Task directions |
Check three statements against the sales terms for Agfa merchandise and equipment. For each, answer yes if it agrees with the text or no if it does not, and quote the words that decide it. (a) A claim for concealed damage must be filed with the delivering carrier within 15 working days of receipt of the merchandise. (b) An account that is past due can still receive a cash discount. (c) Returns are accepted only with a prior written authorization form from Agfa Division, Bayer Corporation.

Passage for review |
- Opening Delimiter -
Transportation for Equipment Only
- ---------------------------------

      All shipments will be made F.O.B. _________________ with transportation
 charges to be billed to customer in accordance with Conditions of Sale on the
 Agfa lab equipment purchase order.

Damages, Shortages and Errors
- -----------------------------

      Inasmuch as all shipments are receipted by the delivering carrier as being
 in good order, all shipments must be checked immediately on arrival for damage
 and carton count.  If outside damage and/or shortage of carton count, note on
 Bill of Lading before signing carrier receipt and file claim at once with
 delivering carrier.

      If concealed (inside) damage, file claim with delivering carrier within 15
 working days of receipt of merchandise.  Request inspection by delivering
 carrier and obtain inspection report.  If shortages (inside carton) and/or
 error in shipment, notify Agfa Division, Bayer Corporation within 48 hours of
 day merchandise was received.

Returns
- -------

      No returns will be accepted without a prior written authorization form
 from Agfa Division, Bayer Corporation which will set forth the terms of such
 returns.  Prepaid returns may be required in cases where Agfa Division, Bayer
 Corporation is free from fault.  It is recommended that parcel post shipments
 be insured.

Returns for Equipment shall be in accordance with Conditions of Sale on the Agfa
- ---------------------                                                           
 lab equipment purchase order.

Terms of Payment
- ----------------

      Subject to Credit Department approval and unless otherwise specified,
 terms of payment shall be __% __ days ___, net __ days ___.  No cash discount
 will be allowed where an account is past due.  All remittances should be made
 to Agfa Division, Bayer Corporation at the address shown on the monthly
 statement.
<PAGE>
 
Terms of Payment for Equipment shall be in accordance with the Conditions of
- ------------------------------                                              
 Sale on the Agfa lab equipment purchase order.

Force Majeure
- -------------

      The nonperformance of Agfa Division, Bayer Corporation of its obligations
 to deliver any merchandise ordered hereunder shall be excused if such
 nonperformance is occasioned by any strike or any other labor trouble, flood,
 fire, accident or any other casualty, act of God, war, governmental
 restrictions, shortage or inability to obtain raw materials, damage by the
 elements, failure of equipment or other cause of like or unlike nature beyond
 the control of Agfa Division, Bayer Corporation.  Agfa Division, Bayer
 Corporation may, in the exercise of reasonable discretion, discontinue
 shipments to any account, revoke or modify any provisions in this agreement or
 allocate distribution of any of its products.

Warranty
- --------

      All sales are without warranty of any kind, express or implied including,
 but not limited to, any warranty of merchantability or fitness for a particular
 purpose.  Agfa's liability is limited to the replacement of products defective
 in manufacture, labeling, or packaging.  In no event shall Agfa Division, Bayer
 Corporation or its parent, subsidiary or affiliated companies be liable for
 special or indirect, or consequential damages arising out of any sale or
 subsequent handling of any product, even where such damages are caused by
 negligence of Agfa Division, Bayer Corporation or that of its parent,
 subsidiary or affiliated companies.  Warranty for photofinishing equipment
 shall be in accordance with Conditions of Sale on the Agfa Division, Bayer
 Corporation lab equipment purchase order.
- Closing Delimiter -
Collected material |
- Opening Delimiter -
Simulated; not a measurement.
{"material": "Cu on diamond(110)", "family": "contacts to diamond", "design": {"semiconductor": "diamond", "face": "(110)", "contact": "Cu", "termination": null}, "name": "Cu on diamond(110)", "semiconductor": "diamond", "semiconductor_face": "(110)", "contact": "Cu", "contact_structure": "fcc", "contact_space_group": "Fm-3m", "spin": "none, so any magnetic order is left out", "terminating_element": null, "segregated_element": null, "method": "Periodic cells of alternating semiconductor and contact, each with two interfaces and its own orientation of the contact, which takes the strain. The learned potential PET-MAD chose each cell's endings and arrangement. Our DFT code then relaxed all but the semiconductor's middle in r²SCAN (PAW, 480 eV). A barrier joins r²SCAN's Fermi level to the bulk's HSE06 band edges through the electrostatic potential in that middle, with spin–orbit coupling in the valence edge. It and the interface energy are means of the cell's two interfaces. The interface energy is against the bulk semiconductor and the strained contact, whose strain energy is the learned potential's, at the chemical potentials given, and against the pure element for any added atoms. A relaxation has settled once its forces are under 0.12 eV/Å and the next step promises under 0.03 eV, or once they are under 0.35 eV/Å and two steps have gained under 0.03 eV.", "check_against_measurements": {"summary": "This method failed its comparison with measurements on such contacts. Against published hole barriers of 38 contacts on bare or terminated diamond, it was 0.62 eV off (root mean square), and 0.31 eV too high on average. The difference between two contacts or terminations was 0.66 eV off, which ties with the 0.67 eV of predicting none. Compounds and interface energies are unchecked. That comparison came before terminated faces were made to keep their order, and a rerun of most of those cases was no better. The calculated gap is 5.30 eV, against a measured 5.47 (as quoted by Baumann and Nemanich, Journal of Applied Physics 83, 2072, 1998). So these values are this method's, and aren't known to be a real contact's.", "properties": {}}, "notes": ["with one cell, the barrier is that of the arrangement found, and another search could give a different one", "every interface is clean and at 0 K; the search lets the outer 3 to 4 Å of each crystal mix, which for a reactive metal can take up most or all of the contact, as that may be only 11 Å thick", "the search is short and can miss the lowest arrangement, and the barriers have no image lowering or band bending", "the k-mesh is shifted to leave out the zone's centre, so states at a band's very edge aren't sampled; a negative barrier means that the Fermi level lies in the band, and its size is rough", "VASP supplied the band edges' small steps from the k-mesh to the true extrema, and the spin–orbit shift"], "electron_barrier_eV": 4.06, "hole_barrier_eV": 1.24, "hse06_band_gap_eV": 5.3, "interface_energy_J_per_m2": 4.51, "values_are": "means over the cells", "cells_without_a_result": 0, "barrier_standard_error_eV": 0.14, "barrier_standard_error_is": "from the 0.14 eV by which such a contact's cells usually scatter", "chemical_potentials_against_the_elements_eV": {"C": 0.0, "Cu": 0.0}, "cells": [{"contact_face": "(110)", "contact_strains_percent": [-0.4, -0.4], "area_angstrom2": 26.9, "formula": "C72Cu30", "electron_barrier_eV": 4.06, "hole_barrier_eV": 1.24, "interface_energy_J_per_m2": 4.51, "k_mesh": [6, 4, 1], "largest_force_eV_per_angstrom": 0.326, "relaxation_settled": true, "thickest_mixed_layer_angstrom": 0.0, "contact_atoms": 30, "contact_atoms_over_3.6_angstrom_from_the_semiconductors": 18, "structure_from_the_learned_potential": {"lattice_angstrom": [[2.518, 3.561, 0.0], [-5.035, 3.561, 0.0], [1.231, 0.362, 28.143]], "species": ["Cu", "Cu", "Cu", "Cu", "Cu", "Cu", "Cu", "Cu", "Cu", "C", "C", "C", "C", "C", "C", "C", "C", "C", "C", "C", "C", "C", "C", "C", "C", "C", "C", "C", "C", "C", "C", "C", "C", "C", "C", "C", "C", "C", "C", "C", "C", "C", "C", "C", "C", "C", "C", "C", "C", "C", "C", "C", "C", "C", "C", "C", "C", "C", "C", "C", "C", "C", "C", "C", "C", "C", "C", "C", "C", "C", "C", "C", "C", "C", "C", "C", "C", "C", "C", "C", "C", "Cu", "Cu", "Cu", "Cu", "Cu", "Cu", "Cu", "Cu", "Cu", "Cu", "Cu", "Cu", "Cu", "Cu", "Cu", "Cu", "Cu", "Cu", "Cu", "Cu", "Cu"], "cartesian_positions_angstrom": [[1.263, 3.818, -10.886], [-3.773, 3.818, -10.886], [-1.255, 3.818, -10.886], [-2.516, 5.604, -9.637], [0.001, 2.043, -9.637], [-2.516, 2.044, -9.637], [1.256, 3.858, -8.34], [-3.779, 3.858, -8.34], [-1.261, 3.859, -8.339], [-1.258, 1.803, -6.933], [1.261, 1.803, -6.933], [-1.258, 5.366, -6.93], [-2.515, 2.631, -6.917], [0.002, 2.631, -6.912], [-2.518, 6.194, -6.916], [-2.517, 3.573, -5.673], [0.002, 3.574, -5.67], [-1.258, 4.438, -5.667], [1.258, 4.441, -5.668], [-3.775, 4.44, -5.669], [0.0, 0.016, -5.672], [-2.518, 2.668, -4.404], [0.0, 2.668, -4.405], [-1.258, 5.34, -4.405], [-2.517, 6.229, -4.405], [1.261, 1.778, -4.406], [-1.259, 1.781, -4.407], [-2.518, 3.561, -3.147], [-1.259, 4.451, -3.147], [-2.518, 7.121, -3.147], [-3.777, 4.451, -3.147], [0.0, 3.561, -3.147], [-1.259, 0.89, -3.147], [-1.259, 5.341, -1.888], [-2.518, 2.67, -1.888], [-3.777, 5.341, -1.888], [-2.518, 6.231, -1.888], [-1.259, 1.78, -1.888], [0.0, 2.67, -1.888], [-2.518, 3.561, -0.629], [-1.259, 4.451, -0.629], [-2.518, 7.121, -0.629], [-3.777, 4.451, -0.629], [0.0, 3.561, -0.629], [1.259, 4.451, -0.629], [-1.259, 5.341, 0.629], [-2.518, 2.67, 0.629], [-3.777, 5.341, 0.629], [-2.518, 6.231, 0.629], [-1.259, 1.78, 0.629], [0.0, 2.67, 0.629], [-2.518, 3.561, 1.888], [-1.259, 4.451, 1.888], [-2.518, 7.121, 1.888], [-3.777, 4.451, 1.888], [0.0, 3.561, 1.888], [1.259, 4.451, 1.888], [-1.259, 5.341, 3.147], [-2.518, 2.67, 3.147], [-3.777, 5.341, 3.147], [-2.518, 6.231, 3.147], [-1.259, 1.78, 3.147], [0.0, 2.67, 3.147], [-2.518, 3.562, 4.409], [-3.775, 4.45, 4.409], [-0.002, 3.562, 4.406], [1.258, 4.446, 4.407], [-1.259, 4.448, 4.407], [0.002, 0.001, 4.409], [-1.26, 5.346, 5.67], [1.26, 1.794, 5.666], [-2.516, 6.216, 5.673], [-1.261, 1.792, 5.665], [-0.002, 2.661, 5.671], [-2.52, 2.654, 5.669], [-2.52, 3.589, 6.91], [0.001, 0.034, 6.914], [-0.0, 3.594, 6.916], [-1.262, 4.416, 6.931], [-3.775, 4.422, 6.928], [1.258, 4.42, 6.928], [1.257, 2.362, 8.342], [-1.261, 2.361, 8.342], [-1.261, 5.922, 8.342], [-0.004, 4.179, 9.638], [-2.522, 4.179, 9.638], [-0.004, 0.618, 9.638], [1.252, 2.404, 10.889], [-1.265, 2.404, 10.889], [-1.265, 5.965, 10.889], [-0.01, 0.623, 12.174], [-2.528, 4.184, 12.174], [-0.01, 4.184, 12.174], [1.245, 2.402, 13.436], [-1.273, 5.963, 13.436], [-1.273, 2.402, 13.436], [-0.017, 0.622, 14.71], [-2.535, 4.182, 14.71], [-0.017, 4.182, 14.71], [1.238, 2.401, 15.971], [-1.279, 5.962, 15.971], [-1.279, 2.401, 15.971]]}, "structure_relaxed_in_r2scan": {"lattice_angstrom": [[2.518, 3.561, 0.0], [-5.035, 3.561, 0.0], [1.26, 0.391, 28.232]], "species": ["Cu", "Cu", "Cu", "Cu", "Cu", "Cu", "Cu", "Cu", "Cu", "C", "C", "C", "C", "C", "C", "C", "C", "C", "C", "C", "C", "C", "C", "C", "C", "C", "C", "C", "C", "C", "C", "C", "C", "C", "C", "C", "C", "C", "C", "C", "C", "C", "C", "C", "C", "C", "C", "C", "C", "C", "C", "C", "C", "C", "C", "C", "C", "C", "C", "C", "C", "C", "C", "C", "C", "C", "C", "C", "C", "C", "C", "C", "C", "C", "C", "C", "C", "C", "C", "C", "C", "Cu", "Cu", "Cu", "Cu", "Cu", "Cu", "Cu", "Cu", "Cu", "Cu", "Cu", "Cu", "Cu", "Cu", "Cu", "Cu", "Cu", "Cu", "Cu", "Cu", "Cu"], "cartesian_positions_angstrom": [[1.249, 3.819, -10.925], [-3.787, 3.819, -10.926], [-1.269, 3.819, -10.926], [-2.528, 5.614, -9.691], [-0.01, 2.053, -9.691], [-2.528, 2.053, -9.691], [1.249, 3.876, -8.363], [-3.787, 3.875, -8.364], [-1.269, 3.875, -8.364], [-1.268, 1.813, -6.916], [1.248, 1.813, -6.92], [-1.27, 5.37, -6.92], [-2.531, 2.631, -6.891], [-0.01, 2.633, -6.897], [-2.528, 6.19, -6.896], [-2.522, 3.571, -5.67], [-0.005, 3.572, -5.677], [-1.263, 4.445, -5.668], [1.255, 4.444, -5.667], [-3.78, 4.444, -5.671], [-0.006, 0.011, -5.679], [-2.522, 2.674, -4.401], [-0.008, 2.674, -4.405], [-1.261, 5.348, -4.405], [-2.52, 6.234, -4.406], [1.254, 1.789, -4.407], [-1.266, 1.788, -4.405], [-2.518, 3.561, -3.147], [-1.259, 4.451, -3.147], [-2.518, 7.121, -3.147], [-3.777, 4.451, -3.147], [0.0, 3.561, -3.147], [-1.259, 0.89, -3.147], [-1.259, 5.341, -1.888], [-2.518, 2.67, -1.888], [-3.777, 5.341, -1.888], [-2.518, 6.231, -1.888], [-1.259, 1.78, -1.888], [0.0, 2.67, -1.888], [-2.518, 3.561, -0.629], [-1.259, 4.451, -0.629], [-2.518, 7.121, -0.629], [-3.777, 4.451, -0.629], [0.0, 3.561, -0.629], [1.259, 4.451, -0.629], [-1.259, 5.341, 0.629], [-2.518, 2.67, 0.629], [-3.777, 5.341, 0.629], [-2.518, 6.231, 0.629], [-1.259, 1.78, 0.629], [0.0, 2.67, 0.629], [-2.518, 3.561, 1.888], [-1.259, 4.451, 1.888], [-2.518, 7.121, 1.888], [-3.777, 4.451, 1.888], [0.0, 3.561, 1.888], [1.259, 4.451, 1.888], [-1.259, 5.341, 3.147], [-2.518, 2.67, 3.147], [-3.777, 5.341, 3.147], [-2.518, 6.231, 3.147], [-1.259, 1.78, 3.147], [0.0, 2.67, 3.147], [-2.51, 3.556, 4.406], [-3.765, 4.448, 4.408], [0.01, 3.555, 4.408], [1.269, 4.446, 4.408], [-1.249, 4.445, 4.409], [0.011, -0.002, 4.404], [-1.252, 5.35, 5.672], [1.268, 1.792, 5.669], [-2.508, 6.219, 5.672], [-1.249, 1.792, 5.668], [0.01, 2.658, 5.678], [-2.509, 2.655, 5.674], [-2.508, 3.594, 6.891], [0.004, 0.036, 6.89], [0.006, 3.595, 6.894], [-1.251, 4.418, 6.917], [-3.77, 4.415, 6.912], [1.262, 4.42, 6.914], [1.26, 2.35, 8.359], [-1.258, 2.351, 8.36], [-1.258, 5.912, 8.359], [-0.001, 4.17, 9.682], [-2.519, 4.17, 9.682], [-0.001, 0.609, 9.682], [1.256, 2.402, 10.916], [-1.262, 2.402, 10.916], [-1.261, 5.963, 10.916], [-0.005, 0.631, 12.217], [-2.523, 4.192, 12.217], [-0.005, 4.192, 12.217], [1.252, 2.414, 13.468], [-1.265, 5.975, 13.468], [-1.266, 2.414, 13.468], [-0.007, 0.635, 14.75], [-2.525, 4.196, 14.75], [-0.007, 4.196, 14.75], [1.251, 2.419, 16.002], [-1.267, 5.98, 16.002], [-1.267, 2.419, 16.002]]}}], "run_times": ["structure search with the learned potential PET-MAD, 3 runs (102 to 154 atoms): 605 to 839 s each on 16 vCPUs (AMD EPYC, Intel Xeon).", "r²SCAN relaxation in our DFT code (102 atoms): 129 s on 16 vCPUs (Intel Xeon).", "r²SCAN single point in our DFT code (102 atoms): 214 s on 16 vCPUs (Intel Xeon)."]}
- Closing Delimiter -
Response to the task |
(a) Yes: "file claim with delivering carrier within 15 working days of receipt of merchandise"
(b) No: "No cash discount will be allowed where an account is past due."
(c) Yes: "No returns will be accepted without a prior written authorization form from Agfa Division, Bayer Corporation"